• _Excerpt provided_
==============================

In 2002 Pakistan came 119 out of 139 countries
Our regime leadership has made it a habit to effusively praise the ‘press freedom’ that it claims exists in Pakistan. ‘’ At the 2006 awards ceremony of the All-Pakistan Newspapers Society Musharraf blithely announced : ‘I am for total freedom of the media, which is the fourth pillar of the state and is the first line of defence in today’s world.’
Not to be out done, Shaukat Aziz regularly blathers on about our press freedom. On one occasion the Business Recorder quoted him as saying, "There is a democratic environment in the country and that the press is free. We believe in the freedom of the press." But then inadvertently Shaukat Aziz came closer to the truth by adding, "We give permission for criticism…."
Yup, you are right Shortcut, but we also know that this permission is often forcibly withheld.

==============================

• _Problem to work on_
Use the text on press freedom in Pakistan to answer these questions, numbering the answers to match.
1. What place did Pakistan take in 2002, and out of how many countries?
2. At which event did Musharraf say he was for total freedom of the media?
3. Which publication quoted Shaukat Aziz as saying that the press is free?

• _Given entries_
==============================

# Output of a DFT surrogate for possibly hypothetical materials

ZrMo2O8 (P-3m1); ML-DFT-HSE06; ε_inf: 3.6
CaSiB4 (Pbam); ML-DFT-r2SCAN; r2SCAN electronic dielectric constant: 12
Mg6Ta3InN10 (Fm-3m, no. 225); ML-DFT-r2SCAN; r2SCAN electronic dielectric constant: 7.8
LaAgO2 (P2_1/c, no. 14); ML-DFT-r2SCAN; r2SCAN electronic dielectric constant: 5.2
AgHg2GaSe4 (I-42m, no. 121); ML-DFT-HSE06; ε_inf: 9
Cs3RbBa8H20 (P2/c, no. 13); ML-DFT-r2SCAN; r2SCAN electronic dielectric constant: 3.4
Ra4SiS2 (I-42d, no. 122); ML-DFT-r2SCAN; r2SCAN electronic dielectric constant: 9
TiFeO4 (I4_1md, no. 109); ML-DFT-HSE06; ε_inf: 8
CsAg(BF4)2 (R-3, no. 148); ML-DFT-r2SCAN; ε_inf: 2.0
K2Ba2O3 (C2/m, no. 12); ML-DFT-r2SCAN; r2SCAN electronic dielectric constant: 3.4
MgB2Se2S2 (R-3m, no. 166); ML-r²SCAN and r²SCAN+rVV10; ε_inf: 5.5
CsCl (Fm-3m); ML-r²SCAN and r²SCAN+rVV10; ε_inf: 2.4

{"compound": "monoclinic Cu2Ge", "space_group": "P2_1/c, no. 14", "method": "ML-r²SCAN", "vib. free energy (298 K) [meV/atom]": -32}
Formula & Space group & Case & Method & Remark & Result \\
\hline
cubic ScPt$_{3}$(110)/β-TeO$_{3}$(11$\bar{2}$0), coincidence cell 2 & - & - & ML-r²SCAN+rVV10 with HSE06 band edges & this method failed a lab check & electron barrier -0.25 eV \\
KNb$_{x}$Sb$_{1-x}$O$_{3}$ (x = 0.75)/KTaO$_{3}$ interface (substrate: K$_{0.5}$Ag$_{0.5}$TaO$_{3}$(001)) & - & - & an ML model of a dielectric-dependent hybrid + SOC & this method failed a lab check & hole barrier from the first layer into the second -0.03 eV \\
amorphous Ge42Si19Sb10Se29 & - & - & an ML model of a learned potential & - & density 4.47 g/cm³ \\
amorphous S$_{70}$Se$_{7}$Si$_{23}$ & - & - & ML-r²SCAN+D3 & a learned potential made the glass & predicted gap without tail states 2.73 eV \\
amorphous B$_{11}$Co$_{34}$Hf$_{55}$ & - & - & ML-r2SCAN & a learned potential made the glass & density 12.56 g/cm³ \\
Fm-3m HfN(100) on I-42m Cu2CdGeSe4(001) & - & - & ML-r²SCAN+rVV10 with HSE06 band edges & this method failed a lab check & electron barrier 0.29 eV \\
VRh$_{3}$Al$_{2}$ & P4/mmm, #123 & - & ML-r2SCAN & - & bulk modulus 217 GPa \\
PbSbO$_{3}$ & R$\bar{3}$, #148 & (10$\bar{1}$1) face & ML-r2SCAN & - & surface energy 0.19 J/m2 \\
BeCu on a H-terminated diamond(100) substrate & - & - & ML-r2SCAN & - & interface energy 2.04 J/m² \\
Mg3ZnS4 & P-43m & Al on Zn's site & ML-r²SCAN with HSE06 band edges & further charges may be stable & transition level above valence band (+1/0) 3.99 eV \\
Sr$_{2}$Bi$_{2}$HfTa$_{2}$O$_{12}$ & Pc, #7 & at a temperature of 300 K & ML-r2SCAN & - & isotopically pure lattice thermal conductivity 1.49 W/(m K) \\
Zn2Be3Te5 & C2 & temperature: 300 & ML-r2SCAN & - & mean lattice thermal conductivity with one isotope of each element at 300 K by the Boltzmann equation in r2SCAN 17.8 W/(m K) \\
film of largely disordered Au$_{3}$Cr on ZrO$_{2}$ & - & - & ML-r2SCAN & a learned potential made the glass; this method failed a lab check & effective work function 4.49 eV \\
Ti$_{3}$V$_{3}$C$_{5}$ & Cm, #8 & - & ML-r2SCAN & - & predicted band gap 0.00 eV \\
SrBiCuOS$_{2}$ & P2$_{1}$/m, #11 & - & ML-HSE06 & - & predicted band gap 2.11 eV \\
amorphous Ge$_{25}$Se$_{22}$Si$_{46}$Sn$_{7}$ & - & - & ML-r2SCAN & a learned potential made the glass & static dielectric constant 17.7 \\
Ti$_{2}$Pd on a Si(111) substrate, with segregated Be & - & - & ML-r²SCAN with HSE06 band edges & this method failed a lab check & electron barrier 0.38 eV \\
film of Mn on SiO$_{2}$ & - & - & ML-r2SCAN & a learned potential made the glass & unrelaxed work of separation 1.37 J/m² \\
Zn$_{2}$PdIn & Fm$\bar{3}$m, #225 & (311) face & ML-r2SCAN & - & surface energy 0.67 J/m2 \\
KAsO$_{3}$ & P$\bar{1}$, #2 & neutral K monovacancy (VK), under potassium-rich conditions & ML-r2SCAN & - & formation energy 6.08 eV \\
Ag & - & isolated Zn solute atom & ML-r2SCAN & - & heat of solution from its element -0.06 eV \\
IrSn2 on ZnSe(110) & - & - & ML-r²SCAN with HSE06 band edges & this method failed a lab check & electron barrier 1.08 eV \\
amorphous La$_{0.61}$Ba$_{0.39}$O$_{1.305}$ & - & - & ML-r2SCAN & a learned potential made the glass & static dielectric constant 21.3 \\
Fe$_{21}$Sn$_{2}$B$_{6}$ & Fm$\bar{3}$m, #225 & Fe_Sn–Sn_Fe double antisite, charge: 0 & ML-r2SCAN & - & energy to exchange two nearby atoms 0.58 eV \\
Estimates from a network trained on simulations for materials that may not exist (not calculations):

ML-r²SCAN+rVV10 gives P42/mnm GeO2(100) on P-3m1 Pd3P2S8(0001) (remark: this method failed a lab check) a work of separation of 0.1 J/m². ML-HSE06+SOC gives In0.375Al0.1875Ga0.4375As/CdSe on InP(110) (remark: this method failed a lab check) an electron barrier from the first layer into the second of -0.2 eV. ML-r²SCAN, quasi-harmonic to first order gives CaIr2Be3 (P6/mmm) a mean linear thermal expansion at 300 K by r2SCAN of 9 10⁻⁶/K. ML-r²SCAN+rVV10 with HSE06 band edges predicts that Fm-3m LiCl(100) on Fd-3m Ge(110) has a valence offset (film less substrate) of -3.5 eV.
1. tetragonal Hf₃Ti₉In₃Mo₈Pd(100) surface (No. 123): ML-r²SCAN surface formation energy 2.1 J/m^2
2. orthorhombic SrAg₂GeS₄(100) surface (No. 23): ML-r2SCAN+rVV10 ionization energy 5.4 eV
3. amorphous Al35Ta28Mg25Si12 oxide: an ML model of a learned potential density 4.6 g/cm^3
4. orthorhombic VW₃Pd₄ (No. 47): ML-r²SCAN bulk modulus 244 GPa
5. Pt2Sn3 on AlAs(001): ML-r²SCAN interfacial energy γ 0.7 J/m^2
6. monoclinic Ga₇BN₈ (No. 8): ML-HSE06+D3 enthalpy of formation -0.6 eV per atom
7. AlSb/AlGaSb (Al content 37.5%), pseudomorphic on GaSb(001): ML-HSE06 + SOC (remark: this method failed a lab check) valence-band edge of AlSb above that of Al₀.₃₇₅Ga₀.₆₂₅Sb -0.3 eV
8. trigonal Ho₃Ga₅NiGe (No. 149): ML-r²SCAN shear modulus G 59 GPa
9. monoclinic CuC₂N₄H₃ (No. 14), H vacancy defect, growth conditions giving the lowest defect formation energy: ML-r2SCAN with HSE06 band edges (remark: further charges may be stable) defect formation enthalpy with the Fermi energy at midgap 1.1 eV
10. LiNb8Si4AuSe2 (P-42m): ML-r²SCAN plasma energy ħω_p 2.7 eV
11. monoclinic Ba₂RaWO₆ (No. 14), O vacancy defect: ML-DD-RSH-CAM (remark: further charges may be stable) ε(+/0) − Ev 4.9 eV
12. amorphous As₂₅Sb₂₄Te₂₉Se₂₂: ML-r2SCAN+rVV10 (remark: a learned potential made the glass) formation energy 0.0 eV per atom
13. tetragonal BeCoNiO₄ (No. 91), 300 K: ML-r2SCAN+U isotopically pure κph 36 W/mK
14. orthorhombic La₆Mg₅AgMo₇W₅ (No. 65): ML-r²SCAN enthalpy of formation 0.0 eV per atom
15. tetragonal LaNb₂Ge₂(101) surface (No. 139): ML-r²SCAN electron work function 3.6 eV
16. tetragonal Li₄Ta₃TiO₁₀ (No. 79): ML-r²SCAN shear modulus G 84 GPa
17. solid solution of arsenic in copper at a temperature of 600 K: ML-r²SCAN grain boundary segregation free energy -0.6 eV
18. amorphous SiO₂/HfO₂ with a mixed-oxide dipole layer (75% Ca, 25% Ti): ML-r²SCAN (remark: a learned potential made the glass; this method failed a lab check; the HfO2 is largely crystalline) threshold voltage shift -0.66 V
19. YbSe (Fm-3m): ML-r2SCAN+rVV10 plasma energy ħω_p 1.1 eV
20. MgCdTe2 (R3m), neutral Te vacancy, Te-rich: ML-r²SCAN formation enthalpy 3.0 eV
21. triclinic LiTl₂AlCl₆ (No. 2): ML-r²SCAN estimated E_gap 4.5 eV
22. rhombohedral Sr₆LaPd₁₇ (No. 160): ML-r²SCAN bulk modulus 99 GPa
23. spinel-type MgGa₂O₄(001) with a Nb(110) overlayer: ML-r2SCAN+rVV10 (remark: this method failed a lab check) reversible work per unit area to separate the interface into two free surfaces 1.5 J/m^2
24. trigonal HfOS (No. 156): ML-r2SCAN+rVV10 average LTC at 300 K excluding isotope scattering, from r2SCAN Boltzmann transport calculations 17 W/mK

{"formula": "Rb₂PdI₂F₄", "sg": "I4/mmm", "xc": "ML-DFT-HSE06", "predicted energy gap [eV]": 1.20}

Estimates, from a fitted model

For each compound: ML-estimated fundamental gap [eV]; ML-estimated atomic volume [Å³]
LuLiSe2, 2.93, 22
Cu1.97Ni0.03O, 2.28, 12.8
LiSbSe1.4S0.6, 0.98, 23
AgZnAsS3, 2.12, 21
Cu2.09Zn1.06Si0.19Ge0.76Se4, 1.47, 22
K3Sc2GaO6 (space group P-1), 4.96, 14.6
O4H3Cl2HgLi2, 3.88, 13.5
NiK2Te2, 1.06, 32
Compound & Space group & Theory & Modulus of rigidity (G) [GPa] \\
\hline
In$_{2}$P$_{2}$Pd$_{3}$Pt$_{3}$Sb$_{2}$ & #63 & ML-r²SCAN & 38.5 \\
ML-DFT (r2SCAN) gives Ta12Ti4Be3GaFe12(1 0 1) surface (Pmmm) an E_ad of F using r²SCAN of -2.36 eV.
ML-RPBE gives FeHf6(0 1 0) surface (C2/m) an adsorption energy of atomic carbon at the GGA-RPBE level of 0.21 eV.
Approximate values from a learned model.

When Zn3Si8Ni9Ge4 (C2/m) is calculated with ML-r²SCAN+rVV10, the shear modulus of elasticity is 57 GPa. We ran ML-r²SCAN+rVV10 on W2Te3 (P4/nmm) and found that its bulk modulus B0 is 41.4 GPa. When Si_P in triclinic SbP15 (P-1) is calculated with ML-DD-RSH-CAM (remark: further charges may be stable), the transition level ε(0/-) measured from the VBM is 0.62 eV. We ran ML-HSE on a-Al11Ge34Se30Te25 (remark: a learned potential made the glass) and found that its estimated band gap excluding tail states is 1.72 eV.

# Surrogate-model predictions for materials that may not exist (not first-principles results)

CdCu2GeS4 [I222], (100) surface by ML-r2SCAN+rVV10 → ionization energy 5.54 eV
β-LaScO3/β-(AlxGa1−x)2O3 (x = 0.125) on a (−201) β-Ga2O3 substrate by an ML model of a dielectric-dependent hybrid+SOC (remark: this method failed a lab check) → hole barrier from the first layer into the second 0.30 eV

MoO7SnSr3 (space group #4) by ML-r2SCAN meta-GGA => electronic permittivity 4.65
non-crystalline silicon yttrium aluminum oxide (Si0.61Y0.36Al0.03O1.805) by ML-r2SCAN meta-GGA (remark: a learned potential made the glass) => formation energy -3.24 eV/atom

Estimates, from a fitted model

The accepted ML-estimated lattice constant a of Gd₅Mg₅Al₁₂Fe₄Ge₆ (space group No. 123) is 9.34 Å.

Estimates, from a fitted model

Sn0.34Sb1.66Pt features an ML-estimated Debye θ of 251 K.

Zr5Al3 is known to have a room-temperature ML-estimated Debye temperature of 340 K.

==============================

• _Response below_
1. 119 out of 139 countries.
2. The 2006 awards ceremony of the All-Pakistan Newspapers Society.
3. The Business Recorder.